Renters set to bear costs of another rate rise
With another interest rate rise set to be passed on to renters, the Everybody’s Home campaign is calling on the government to phase out tax-payer handouts for investors.
The cost of negative gearing and other tax breaks goes up when interest rates rise, because investors claim more in losses and tax deductions.
According to the modelling by the Parliamentary Budget Office, the cost of negative gearing and the capital gains tax discounts is set to soar to at least $157 billion over the next decade.
Yet, it would cost less to plug the social and affordable housing shortfall – an estimated $145 billion over the same period, based on figures in a Treasury review.
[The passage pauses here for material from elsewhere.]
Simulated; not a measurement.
{"series": "Sb on Ga's site in different crystals", "what_changes": "the host, in order of its band gap", "about": "These values are gathered from the members' own records, and the series may have further members that aren't given here. A pair of members is compared in the methods that have both. The methods disagree on it if two put it in opposite orders, each by more than any stated margin, and it's otherwise too close to tell if one is within that margin. Signs are counted likewise. A percentage is null where the mean size is within the margin. Agreement between methods doesn't show that they're right.", "quantities": [{"quantity": "the donor level, at which it stops being positive, in eV below the conduction-band bottom", "methods_and_checks": ["Each member is one guest atom in a supercell at one k-point, corrected for the cell's size, and usually by a larger cell in r²SCAN, which in narrow gaps has four. With VASP its structures were searched for in PBEsol and relaxed in r²SCAN, with rVV10 where that is named. The hybrids HSE06 and DD-RSH-CAM, in our DFT code, start from those and from each other's, and r²SCAN's levels are set against HSE06's band edges, so the three aren't independent. Spin–orbit coupling is left out. Where an element has several sites, members may be on different ones. A value that isn't settled is left out, and the members' own records have further doubts. On 104 measured levels r²SCAN was 14% of the gap off on average, which passed our mark. It missed on 3d metals on a site and in Ge. On 105 measured levels HSE06 was 13% of the gap off on average, which passed our mark. It missed on 3d metals on a site, on interstitials and in Ge. On 98 measured levels DD-RSH-CAM was 16% of the gap off on average, which passed our mark. It missed on 3d metals on a site, on interstitials, in Ge, on single acceptors, on interstitial hydrogen and on 3d metals. The tests of the method as it's run here weren't blind: the calculation, and our rules for which values count, were refined after results on those cases had been seen, though nothing was fitted to them. In earlier blind tests against measurement, all three passed our mark on hydrogen and missed it on single donors, and r²SCAN passed it on 3d metals and missed it on single acceptors. A level in the gap is never negative, so the tally of signs says nothing here."], "members": [{"member": "GaAs (F-43m)", "r²SCAN": 0.26, "HSE06": 0.23, "DD-RSH-CAM": 0.47}, {"member": "GaAlAs2 (P-4m2)", "r²SCAN": 0.69, "HSE06": 0.64, "DD-RSH-CAM": 0.78}, {"member": "ZnInGaO4 (R3m)", "note": "It is (+2/0) in HSE06 and DD-RSH-CAM. It isn't settled in r²SCAN.", "HSE06": 0.32, "DD-RSH-CAM": 0.52}, {"member": "GaP (F-43m)", "r²SCAN": 0.9, "HSE06": 0.91, "DD-RSH-CAM": 0.93}, {"member": "GaN (P6_3mc)", "r²SCAN": 0.42, "HSE06": 0.48, "DD-RSH-CAM": 0.46}, {"member": "Ga2O3 (C2/m)", "note": "It is (+2/0) in HSE06 and DD-RSH-CAM. It isn't settled in r²SCAN.", "HSE06": 0.67, "DD-RSH-CAM": 0.95}, {"member": "Ga2O3 (R-3c)", "note": "It is (+2/0) in HSE06 and DD-RSH-CAM. It isn't settled in r²SCAN.", "HSE06": 0.75, "DD-RSH-CAM": 1.01}, {"member": "GaAl7N8 (Cm)", "note": "It is (+2/0) in HSE06 and DD-RSH-CAM.", "r²SCAN": 1.88, "HSE06": 2.03, "DD-RSH-CAM": 2.15}], "agreement": {"margin": 0.05, "all methods": {"on_each_member's_sign": {"agree": 8, "disagree": 0}, "on_each_pair's_order": {"agree": 22, "disagree": 2, "too_close_to_tell": 4}}, "DD-RSH-CAM against HSE06": {"on_each_member's_sign": {"agree": 8, "disagree": 0}, "on_each_pair's_order": {"agree": 22, "disagree": 2, "too_close_to_tell": 4}, "mean_difference": 0.155, "mean_absolute_difference_as_percent_of_the_mean_size": 21.2, "mean_absolute_difference_in_changes_between_members_as_percent_of_their_mean_size": 22.7}, "r²SCAN against HSE06": {"on_each_member's_sign": {"agree": 5, "disagree": 0}, "on_each_pair's_order": {"agree": 10, "disagree": 0}, "mean_difference": -0.028, "mean_absolute_difference_as_percent_of_the_mean_size": 7.0, "mean_absolute_difference_in_changes_between_members_as_percent_of_their_mean_size": 12.2}}}, {"quantity": "the acceptor level, at which it turns negative, in eV above the valence-band top", "methods_and_checks": ["Each member is one guest atom in a supercell at one k-point, corrected for the cell's size, and usually by a larger cell in r²SCAN, which in narrow gaps has four. With VASP its structures were searched for in PBEsol and relaxed in r²SCAN, with rVV10 where that is named. The hybrids HSE06 and DD-RSH-CAM, in our DFT code, start from those and from each other's, and r²SCAN's levels are set against HSE06's band edges, so the three aren't independent. Spin–orbit coupling is left out. Where an element has several sites, members may be on different ones. A value that isn't settled is left out, and the members' own records have further doubts. On 104 measured levels r²SCAN was 14% of the gap off on average, which passed our mark. It missed on 3d metals on a site and in Ge. On 105 measured levels HSE06 was 13% of the gap off on average, which passed our mark. It missed on 3d metals on a site, on interstitials and in Ge. On 98 measured levels DD-RSH-CAM was 16% of the gap off on average, which passed our mark. It missed on 3d metals on a site, on interstitials, in Ge, on single acceptors, on interstitial hydrogen and on 3d metals. The tests of the method as it's run here weren't blind: the calculation, and our rules for which values count, were refined after results on those cases had been seen, though nothing was fitted to them. In earlier blind tests against measurement, all three passed our mark on hydrogen and missed it on single donors, and r²SCAN passed it on 3d metals and missed it on single acceptors. A level in the gap is never negative, so the tally of signs says nothing here."], "members": [{"member": "GaAs (F-43m)", "note": "None was found in each method."}, {"member": "GaAlAs2 (P-4m2)", "note": "None was found in r²SCAN and HSE06.", "DD-RSH-CAM": 1.99}, {"member": "ZnInGaO4 (R3m)", "note": "None is counted, though there may be one, in HSE06 and DD-RSH-CAM. It isn't settled in r²SCAN."}, {"member": "GaP (F-43m)", "r²SCAN": 2.14, "HSE06": 2.2, "DD-RSH-CAM": 2.23}, {"member": "GaN (P6_3mc)", "note": "None is counted, though there may be one, in each method."}, {"member": "Ga2O3 (C2/m)", "note": "None is counted, though there may be one, in HSE06 and DD-RSH-CAM. It isn't settled in r²SCAN."}, {"member": "Ga2O3 (R-3c)", "note": "None is counted, though there may be one, in HSE06 and DD-RSH-CAM. It isn't settled in r²SCAN."}, {"member": "GaAl7N8 (Cm)", "r²SCAN": 4.73, "HSE06": 4.69, "DD-RSH-CAM": 5.29}], "agreement": {"margin": 0.05, "all methods": {"on_each_member's_sign": {"agree": 2, "disagree": 0}, "on_each_pair's_order": {"agree": 1, "disagree": 0}}, "r²SCAN against DD-RSH-CAM": {"on_each_member's_sign": {"agree": 2, "disagree": 0}, "on_each_pair's_order": {"agree": 1, "disagree": 0}, "mean_difference": -0.325, "mean_absolute_difference_as_percent_of_the_mean_size": 8.6, "mean_absolute_difference_in_changes_between_members_as_percent_of_their_mean_size": 15.4}, "HSE06 against DD-RSH-CAM": {"on_each_member's_sign": {"agree": 2, "disagree": 0}, "on_each_pair's_order": {"agree": 1, "disagree": 0}, "mean_difference": -0.315, "mean_absolute_difference_as_percent_of_the_mean_size": 8.4, "mean_absolute_difference_in_changes_between_members_as_percent_of_their_mean_size": 18.6}}}, {"quantity": "formation energy from the elements at 0 K, with the Fermi level in mid-gap, in eV", "methods_and_checks": ["The guest comes from its element at 0 K, and any atom that it replaces returns to its own, so no compound limits their chemical potentials. The Fermi level is in the middle of HSE06's gap, and each method has its own lowest charge there. The elements have r²SCAN's structures and magnetic orders in each method, but for weak moments and moves worth under 0.05 eV, and any change that r²SCAN found in a larger supercell is added in each. Unless it's noted otherwise, the r²SCAN and rev-vdW-DF2 values are VASP's, shifted by our DFT code's difference from it on single points in r²SCAN. The HSE06 value comes from the same code and supercells as its levels, with no dispersion forces. The rev-vdW-DF2 value comes from single points in VASP on r²SCAN's structures and spins, at each charge within 0.5 eV of the lowest in r²SCAN. HSE06's and rev-vdW-DF2's formation energies haven't been checked against measurements."], "members": [{"member": "GaAs (F-43m)", "note": "The charge in mid-gap is +1 in r²SCAN, +2 in HSE06, +1 in rev-vdW-DF2.", "r²SCAN": 2.53, "HSE06": 2.46, "rev-vdW-DF2": 2.38}, {"member": "GaAlAs2 (P-4m2)", "r²SCAN": 2.47, "HSE06": 2.52, "rev-vdW-DF2": 2.32}, {"member": "ZnInGaO4 (R3m)", "HSE06": 1.52}, {"member": "GaP (F-43m)", "r²SCAN": 3.15, "HSE06": 3.19, "rev-vdW-DF2": 3.02}, {"member": "GaN (P6_3mc)", "r²SCAN": 3.02, "HSE06": 2.98, "rev-vdW-DF2": 3.11}, {"member": "Ga2O3 (C2/m)", "r²SCAN": 1.14, "HSE06": 1.15, "rev-vdW-DF2": 1.26}, {"member": "Ga2O3 (R-3c)", "r²SCAN": 1.2, "HSE06": 1.23, "rev-vdW-DF2": 1.35}, {"member": "GaAl7N8 (Cm)", "r²SCAN": 4.33, "HSE06": 4.37, "rev-vdW-DF2": 4.42}], "agreement": {"margin": 0.1, "all methods": {"on_each_member's_sign": {"agree": 7, "disagree": 0}, "on_each_pair's_order": {"agree": 18, "disagree": 0, "too_close_to_tell": 3}}, "r²SCAN against HSE06": {"on_each_member's_sign": {"agree": 7, "disagree": 0}, "on_each_pair's_order": {"agree": 19, "disagree": 0, "too_close_to_tell": 2}, "mean_difference": -0.00857, "mean_absolute_difference_as_percent_of_the_mean_size": 1.6, "mean_absolute_difference_in_changes_between_members_as_percent_of_their_mean_size": 3.9}, "rev-vdW-DF2 against HSE06": {"on_each_member's_sign": {"agree": 7, "disagree": 0}, "on_each_pair's_order": {"agree": 18, "disagree": 0, "too_close_to_tell": 3}, "mean_difference": -0.00571, "mean_absolute_difference_as_percent_of_the_mean_size": 4.8, "mean_absolute_difference_in_changes_between_members_as_percent_of_their_mean_size": 12.5}}}]}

Everybody’s Home national spokesperson Maiy Azize said the government has an opportunity to fix a broken housing system.
“Housing in Australia is rigged against renters. Instead of helping people afford a decent home, the Government is spending billions lining the pockets of investors.
“Tax breaks on investment properties overwhelmingly go to the wealthiest people. Renters are the ones paying the price.
“Not only are renters paying exorbitant rents, but their tax dollars are being spent keeping investors afloat, instead of boosting social and affordable housing.
“Investors can either write off losses on tax or pass them on to tenants. It’s the people who live in these homes that are stuck in an expensive and dysfunctional system.
“A fairer system would give renters genuine choice and security. The Government can make that happen by investing in social and affordable housing, instead of spending billions on tax breaks for investors.
“Phasing out these tax-payer handouts would make it easier for working people trying to buy a home, free up billions to spend on social homes, and help take the heat out of the rental market.
“Our housing system should be about homes, not investors.”